Can we discover truths we can live with? Thoughts on using the personal essay to mull
imponderables—
The Art of Mulling
by Steven Harvey
When I wrote, “A
Vow of Poverty,” the second essay in this collection, I ran into an impasse
that became a spiritual crisis, until a memory of my grandmother came to the
rescue. I was looking at the
consolations we offer each other in the face of death. I could not accept traditional religious
conceptions of the afterlife, especially a perfect heavenly existence in an
endless, cloudless, and—to me—joyless eternity. I was not about to exchange my banjo for a harp. So, with heaven more than a sin away, I
needed a back-up plan.
I tried on the
idea that we keep our spirits alive in the minds of others, glowing forever in
their memories. As soon as I jotted the idea down, though, I began to have
second thoughts. Such an afterlife would be strange indeed. Plastered into the brains of my loved ones,
I could not have a new idea or utter an unexpected word. My loved ones would shave off my rough
edges, leaving much of who I am behind, and my enemies—who knows what they
would do to the voodoo doll of me that glared from the dark recesses of their
minds?
So I turned to the
great secular consolation of Wallace Stevens, the poet who in the absence of
heaven created an earthly paradise of words.
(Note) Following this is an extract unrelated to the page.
First-principles data

Calculations on the (11$\bar{2}$0) face of CrMo$_{2}$CN$_{2}$ (space group P$\bar{6}$m2) (slab thickness = 8.5 Å) with mBEEF (remark: doubtful: it includes the strain energy of another functional's geometry) yield a surface energy of 2.42 J/m2. Calculations on a neutral sulfur vacancy (V$_\text{S}$) in NaCl-type lanthanum monosulfide (sulfur-rich, 32 atoms/cell) with DFT-r2SCAN yield a defect formation energy of 5.29 eV. Calculations on YbRu2Ge2 (space group I4/mmm) with HSE12s yield a density of states within about 0.4 eV of the Fermi level of 0.351 states/eV per atom. With DFT-PBEsol, we obtain for a neutral tellurium vacancy (V$_\text{Te}$) in a sheet of Cr$_{2}$PdTe$_{6}$ (supercell of 36 atoms) a work function of 4.77 eV. With DFT-r2SCAN, we obtain for the (010) surface of Ca2RuSi2 (space group C2/m) (6.4 Å film) a work function of 3.60 eV. Calculations on the (010) face of ZnSn$_{4}$ (space group Ccce) (slab thickness = 11.8 Å) with DFT-HSE06 (remark: doubtful) yield a density of states within about 0.2 eV of the Fermi level of 0.341 states/eV per atom. With DFT (LDA), we obtain for bismuth on the selenium site (Bi$_\text{Se}$) in MgZn$_{5}$S$_{5}$Se (space group P3m1) (on 1 of 4 sublattice sites) (remark: doubtful: it includes the strain energy of another functional's geometry) a substitution energy of 2.98 eV. With DFT (LDA), we obtain for the (001) face of MgNb$_{2}$S$_{4}$ (space group Pnnm) (slab thickness = 5.0 Å) (remark: doubtful: it includes the strain energy of another functional's geometry) a surface energy of 1.66 J/m2. Calculations on Cr$_{3}$Pt$_{3}$Au$_{2}$ (space group Cmmm) with DFT-HSE06 (remark: not the ground state) yield a density of states within about 0.4 eV of the Fermi level of 0.377 states/eV per atom, a spin polarisation near the Fermi level of 54.87 % and a largest spin moment on one atom of 3.824 μB. With DFT-r2SCAN, we obtain for the (100) face of orthorhombic gadolinium nickelate (slab thickness = 5.5 Å) a net moment of 1.60 μB/atom. With r2SCAN+D3(BJ)-ATM, we obtain for a neutral Hf vacancy in HfRu2In (space group P4/mmm) (32-atom cell, from the pure elements) a defect formation energy of 5.53 eV. Calculations on the (10$\bar{1}$0) face of CaNi$_{2}$Ga (space group P6$_{3}$/mmc) (slab thickness = 10.6 Å) with r2SCAN+rVV10 yield a surface energy of 1.90 J/m2. With HISS, we obtain for the (100) face of Fr$_{2}$SnI$_{4}$ (space group I4/mmm) (slab thickness = 15.3 Å) a theoretical band gap of 1.92 eV. Calculations on BaVF$_{6}$ (space group R$\bar{3}$) with PET-OMat-S+D3(BJ) (machine-learned potential) (remark: doubtful: the cell is unstable against strain in DFT) yield a shear modulus (Hill average) of 20.75 GPa, a Young's modulus (Hill average) of 53.74 GPa, an elastic constant C11 of 74.66 GPa, an elastic constant C12 of 29.85 GPa, an elastic constant C13 of 20.08 GPa and an elastic constant C33 of 106.1 GPa. With DFT-HSE06, we obtain for a neutral titanium vacancy (V$_\text{Ti}$) (site 3 of 4) in Ti$_{4}$WAl$_{2}$C$_{3}$ (space group R3m) (supercell of 40 atoms) a density of states within about 0.4 eV of the Fermi level of 0.353 states/eV per atom. With PET-OMat-S (machine-learned potential), we obtain for Mg2InCuAl3Ge2 (space group Amm2) an energy of formation of -0.08 eV/atom. With DFT-r2SCAN, we obtain for the (010) face of La$_{2}$IrPd (space group Amm2) (slab thickness = 3.9 Å) a theoretical band gap of 0.00 eV. With DFT-r2SCAN, we obtain for indium on the tin site (In$_\text{Sn}$) (site 1 of 2) in SnSi$_{3}$C$_{2}$Ge$_{2}$ (space group Pm) (on 1 of 4 sublattice sites) a substitution energy of -0.25 eV. Calculations on KScSe2 (space group R-3m) with PET-MAD-S 1.6 (machine-learned potential) yield an energy of formation of -1.90 eV/atom. With DFT-HSE06, we obtain for the (010) face of Co$_{2}$Ag$_{3}$Al$_{3}$ (space group Cm) (slab thickness = 5.7 Å) (remark: doubtful: it includes the strain energy of another functional's geometry) a surface energy of 1.25 J/m2. With DFT-r2SCAN, we obtain for a neutral gold vacancy (V$_\text{Au}$) in YAuGa$_{6}$ (space group P4/mmm) (supercell of 32 atoms) a mean outward shift of the defect site's first shell of neighbours of -0.226 Å and a largest shift of a host atom of 0.227 Å. Calculations on germanium diselenide (GeSe$_{2}$) (space group P4$_{1}$2$_{1}$2) with DFT-r2SCAN yield a hole mass (harmonic mean over directions) of 0.674 m_e. With DFT-HSE06, we obtain for ordered Zr$_{0.5}$Hf$_{0.5}$Pd (space group Cmmm) a volume of 18.5 Å³/atom. With DFT-HSE06, we obtain for the (100) surface of CaZn2Al2 (space group I4/mmm) (4.1 Å film) a theoretical band gap of 0.00 eV. Calculations on the (110) face of Au$_{2}$Al (space group Cmc2$_{1}$) (slab thickness = 9.6 Å) with DFT-HSE06 yield a work function of 4.55 eV. With BEEF-vdW, we obtain for a neutral Ti vacancy (site 1 of 2) in ZrTi4Fe5 (space group P4/mmm) (40-atom cell, from the pure elements) (remark: doubtful: it includes the strain energy of another functional's geometry) a defect formation energy of 3.95 eV. Calculations on a neutral Th vacancy in Rb2ThPbS4 (space group P2/m) (32-atom cell, from the pure elements) with DFT-HSE06 (remark: doubtful: it includes the strain energy of another functional's geometry) yield a defect formation energy of 10.20 eV. Calculations on tin on the indium site (Sn$_\text{In}$) (site 1 of 4) in ordered InSe$_{0.5}$S$_{0.5}$ (space group P6$_{3}$mc) (on 1 of 24 sublattice sites) with vdW-DF-C09 yield a theoretical widest gap near the Fermi level of 0.379 eV and a theoretical gap between filled and empty levels of 0.000 eV. Calculations on silver on the nickel site (Ag$_\text{Ni}$) in MgNi$_{2}$ (space group Fd$\bar{3}$m) (on 1 of 16 sublattice sites) with AM05 (remark: doubtful: it includes the strain energy of another functional's geometry) yield a substitution energy of 0.72 eV. With DFT-r2SCAN, we obtain for Ir$_{5}$Rh$_{2}$Co$_{7}$ (space group P3m1) a density of states within about 0.4 eV of the Fermi level of 0.943 states/eV per atom, a spin polarisation near the Fermi level of -28.29 % and a largest spin moment on one atom of 2.100 μB. Calculations on Sr2FeTaO6 (space group P21/c) with DFT-PBEsol (remark: not the ground state) yield a largest spin moment on one atom of 3.916 μB. With TASK, we obtain for a sheet of InSbS (space group Cm) (1 layer) (remark: doubtful) an electron affinity of 4.93 eV.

“Death is the mother of beauty,” he declared famously in the poem
“Sunday Morning.” The fruits of life—gathered
on the platters of our days—are brought to us by death. Death reddens the rose and sweetens the
peach, clearing out the old and ushering in the fresh, the panting, and the
delicious. It may be true, but, I
wondered as I wrote, is it really a consolation? It means that every moment, as Stevens says in his poem “Waving
Adieu, Adieu, Adieu,” we are waving goodbye, offering a bittersweet salute to
its passing as we enjoy it. So what
happens when the last goodbye arrives?
According to the Archbishop of Hartford, Stevens chucked his secular
views and asked for last rites at his deathbed.
All of my life I
had accepted these two consolations in the face of death. I had not thought hard about them, but
simply accepted them because they had a grain of truth and provided comfort. But now, as I began an essay on the subject,
I found I could not believe either of them.
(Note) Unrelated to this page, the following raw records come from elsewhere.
{"formula": "HfRuVN3", "sg": "No. 44", "case": "on the lattice of HfTiVN3", "xc": "LDA", "density of states within about 0.2 eV of the Fermi level [states/eV per atom]": 0.613, "spin polarisation near the Fermi level [%]": 56.40, "largest spin moment on one atom [μB]": 0.856}
{"formula": "RuAu", "sg": "P4/nmm", "xc": "PBEsol+SOC", "density of states within about 0.2 eV of the Fermi level [states/eV per atom]": 0.820}
{"formula": "TiNbCAs", "sg": "P-6m2", "xc": "r²SCAN", "density of states within about 0.2 eV of the Fermi level [states/eV per atom]": 0.261}
{"formula": "YbCo2", "sg": "Fd-3m", "case": "+3% biaxial strain in the (001) plane, other dimensions held", "xc": "PBEsol", "density of states within about 0.2 eV of the Fermi level [states/eV per atom]": 1.897, "spin polarisation near the Fermi level [%]": -80.85, "largest spin moment on one atom [μB]": 1.426, "energy relative to the unstrained cell [meV/atom]": 20.52, "mean in-plane stress, positive in tension [GPa]": 7.183}
{"formula": "CaAg2Ga", "sg": "R-3m", "xc": "PBEsol", "density of states within about 0.2 eV of the Fermi level [states/eV per atom]": 0.379, "mean Fermi velocity [10⁵ m/s]": 8.451, "shear modulus (Hill average) [GPa]": 23.52, "Young's modulus (Hill average) [GPa]": 59.78, "elastic constant C11 [GPa]": 125.7, "elastic constant C12 [GPa]": 51.99}
{"formula": "Pt2CuAl3", "sg": "No. 164", "xc": "HSE06", "density of states within about 0.2 eV of the Fermi level [states/eV per atom]": 0.166}
{"formula": "Sc4NiIr3", "sg": "No. 139", "xc": "LDA", "density of states within about 0.2 eV of the Fermi level [states/eV per atom]": 0.435}
{"formula": "NbRuSi", "sg": "No. 187", "case": "+3% biaxial strain in the (10-10) plane", "xc": "r²SCAN", "density of states within about 0.2 eV of the Fermi level [states/eV per atom]": 0.562, "mean Fermi velocity [10⁵ m/s]": 5.010, "energy relative to the unstrained cell [meV/atom]": 29.44, "mean in-plane stress, positive in tension [GPa]": 9.990}
{"formula": "silver", "sg": "No. 166", "xc": "HSE06", "density of states within about 0.2 eV of the Fermi level [states/eV per atom]": 0.242}
{"formula": "Nb2Ag", "sg": "No. 69", "case": "on the lattice of Nb2Cu", "xc": "r²SCAN", "density of states within about 0.2 eV of the Fermi level [states/eV per atom]": 0.605, "mean Fermi velocity [10⁵ m/s]": 5.416}
{"formula": "SrPt3Ga2", "sg": "P6/mmm", "xc": "PBEsol", "density of states within about 0.2 eV of the Fermi level [states/eV per atom]": 0.254, "shear modulus (Hill average) [GPa]": 70.58, "Young's modulus (Hill average) [GPa]": 182.0, "elastic constant C11 [GPa]": 232.1, "elastic constant C12 [GPa]": 76.54, "elastic constant C13 [GPa]": 101.7}
{"formula": "HfZrCSe", "sg": "P63mc", "case": "on the lattice of HfZrCS", "xc": "OFR2", "density of states within about 0.2 eV of the Fermi level [states/eV per atom]": 0.174}
{"formula": "Ta2NbWRu2", "sg": "Cmmm", "xc": "PBEsol", "density of states within about 0.2 eV of the Fermi level [states/eV per atom]": 0.725, "shear modulus (Hill average) [GPa]": 104.0, "Young's modulus (Hill average) [GPa]": 276.1, "Drude plasma energy (mean over directions) [eV]": 4.300, "resistivity times mean free path, ρλ (mean over directions) [10⁻¹⁶ Ω m²]": 12.63, "Poisson's ratio (Hill average)": 0.328}
{"formula": "Li2IrSb", "sg": "No. 216", "xc": "rev-vdW-DF2", "density of states within about 0.2 eV of the Fermi level [states/eV per atom]": 0.481, "mean Fermi velocity [10⁵ m/s]": 6.568}
{"formula": "Ti2Sn", "sg": "No. 139", "xc": "WC", "density of states within about 0.2 eV of the Fermi level [states/eV per atom]": 1.093, "mean Fermi velocity [10⁵ m/s]": 1.860}
{"formula": "Ti2TaNi", "sg": "No. 123", "xc": "WC", "density of states within about 0.2 eV of the Fermi level [states/eV per atom]": 0.899, "mean Fermi velocity [10⁵ m/s]": 2.405}
{"formula": "NbMo2CN2", "sg": "No. 38", "xc": "HISS+SOC", "density of states within about 0.2 eV of the Fermi level [states/eV per atom]": 0.288}
{"formula": "Y2AuZn", "sg": "No. 6", "xc": "PBEsol", "density of states within about 0.2 eV of the Fermi level [states/eV per atom]": 0.783, "mean Fermi velocity [10⁵ m/s]": 2.742, "shear modulus (Hill average) [GPa]": 25.68, "Young's modulus (Hill average) [GPa]": 69.05, "Drude plasma energy (mean over directions) [eV]": 3.001, "resistivity times mean free path, ρλ (mean over directions) [10⁻¹⁶ Ω m²]": 19.33}
{"formula": "Ca2Os2Ge2C", "sg": "No. 12", "xc": "HSE06", "density of states within about 0.2 eV of the Fermi level [states/eV per atom]": 0.272}
{"formula": "Pt5Au", "sg": "No. 123", "xc": "TPSS", "density of states within about 0.2 eV of the Fermi level [states/eV per atom]": 1.500}
{"formula": "AuZn2Al", "sg": "No. 119", "xc": "r²SCAN", "density of states within about 0.2 eV of the Fermi level [states/eV per atom]": 0.343, "mean Fermi velocity [10⁵ m/s]": 10.39, "Drude plasma energy (mean over directions) [eV]": 9.108, "Drude plasma energy (in the basal plane) [eV]": 9.042, "Drude plasma energy (along c) [eV]": 9.239, "resistivity times mean free path, ρλ (mean over directions) [10⁻¹⁶ Ω m²]": 7.350}
{"formula": "copper germanide", "sg": "No. 139", "xc": "r²SCAN+rVV10", "density of states within about 0.2 eV of the Fermi level [states/eV per atom]": 0.243, "mean Fermi velocity [10⁵ m/s]": 9.031, "energy relative to the Pm-3m structure [meV/atom]": 0.17}
{"formula": "TaRuAgCu", "sg": "No. 47", "xc": "LDA (VWN)", "density of states within about 0.2 eV of the Fermi level [states/eV per atom]": 0.747, "mean Fermi velocity [10⁵ m/s]": 3.374}
{"formula": "SrCa2Si", "sg": "No. 123", "xc": "r²SCAN", "remark": "doubtful", "density of states within about 0.2 eV of the Fermi level [states/eV per atom]": 0.771}
{"formula": "Ir5Ru", "sg": "No. 123", "xc": "LDA", "density of states within about 0.2 eV of the Fermi level [states/eV per atom]": 0.899}
{"formula": "TiCuZnAl", "sg": "F-43m", "xc": "OFR2", "density of states within about 0.2 eV of the Fermi level [states/eV per atom]": 0.480, "mean Fermi velocity [10⁵ m/s]": 3.656}
{"formula": "BaAgN2", "sg": "P4/mmm", "xc": "HSE12s+SOC", "density of states within about 0.2 eV of the Fermi level [states/eV per atom]": 0.556, "mean Fermi velocity [10⁵ m/s]": 2.909}
{"formula": "Ba2SrMg", "sg": "P4/mmm", "xc": "HSE06", "density of states within about 0.2 eV of the Fermi level [states/eV per atom]": 1.091, "mean Fermi velocity [10⁵ m/s]": 2.209}
{"formula": "Ba2PtSi", "sg": "No. 160", "xc": "r²SCAN", "density of states within about 0.2 eV of the Fermi level [states/eV per atom]": 0.706, "mean Fermi velocity [10⁵ m/s]": 2.903, "Drude plasma energy (mean over directions) [eV]": 2.574, "Drude plasma energy (in the basal plane) [eV]": 2.967, "Drude plasma energy (along c) [eV]": 1.507, "resistivity times mean free path, ρλ (along c) [10⁻¹⁶ Ω m²]": 77.48}
{"formula": "Ta2Mo2CN3", "sg": "Pm", "xc": "LAK", "density of states within about 0.2 eV of the Fermi level [states/eV per atom]": 0.252}
{"formula": "NiSn", "sg": "No. 194", "case": "+1.5% uniaxial strain along [0001]", "xc": "HSEsol", "density of states within about 0.2 eV of the Fermi level [states/eV per atom]": 0.388, "mean Fermi velocity [10⁵ m/s]": 9.439, "energy relative to the unstrained cell [meV/atom]": 1.697, "uniaxial stress, positive in tension [GPa]": 2.089}
{"formula": "Ir2CuZn4", "sg": "No. 65", "case": "on the lattice of Ir2AuZn4", "xc": "r²SCAN", "density of states within about 0.2 eV of the Fermi level [states/eV per atom]": 0.256}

I create outlines for my essays by clustering, putting ideas down and
circling them, with lines showing how any new thought fits in with the others. The finished product looks like a handful of
balloons released on a happy day, each bearing some thought aloft, but on this
morning, when I discovered I had no idea about how to face death, the last
balloon, tethered firmly in my mental fist, sat empty. I had reached an impasse.
That is when my grandmother chimed in with her irritating habit of responding to every choice with the phrase, “That’ll be fine.”
“Grandma, do you want to go to the bank first or the grocery store?”
“That’ll be fine.”
“Do you want to visit Keith and Elizabeth or go to town.”
“That’ll be fine.”
“Do you want arsenic for lunch or strychnine.”
“That’ll be fine.”
I recall that I had given up on the outline completely and was shaving at the mirror when the phrase struck—and I knew it was my answer. With shaving soap on my face, I marched to my study and wrote down the phrase “that’ll be fine,” filling in the last balloon.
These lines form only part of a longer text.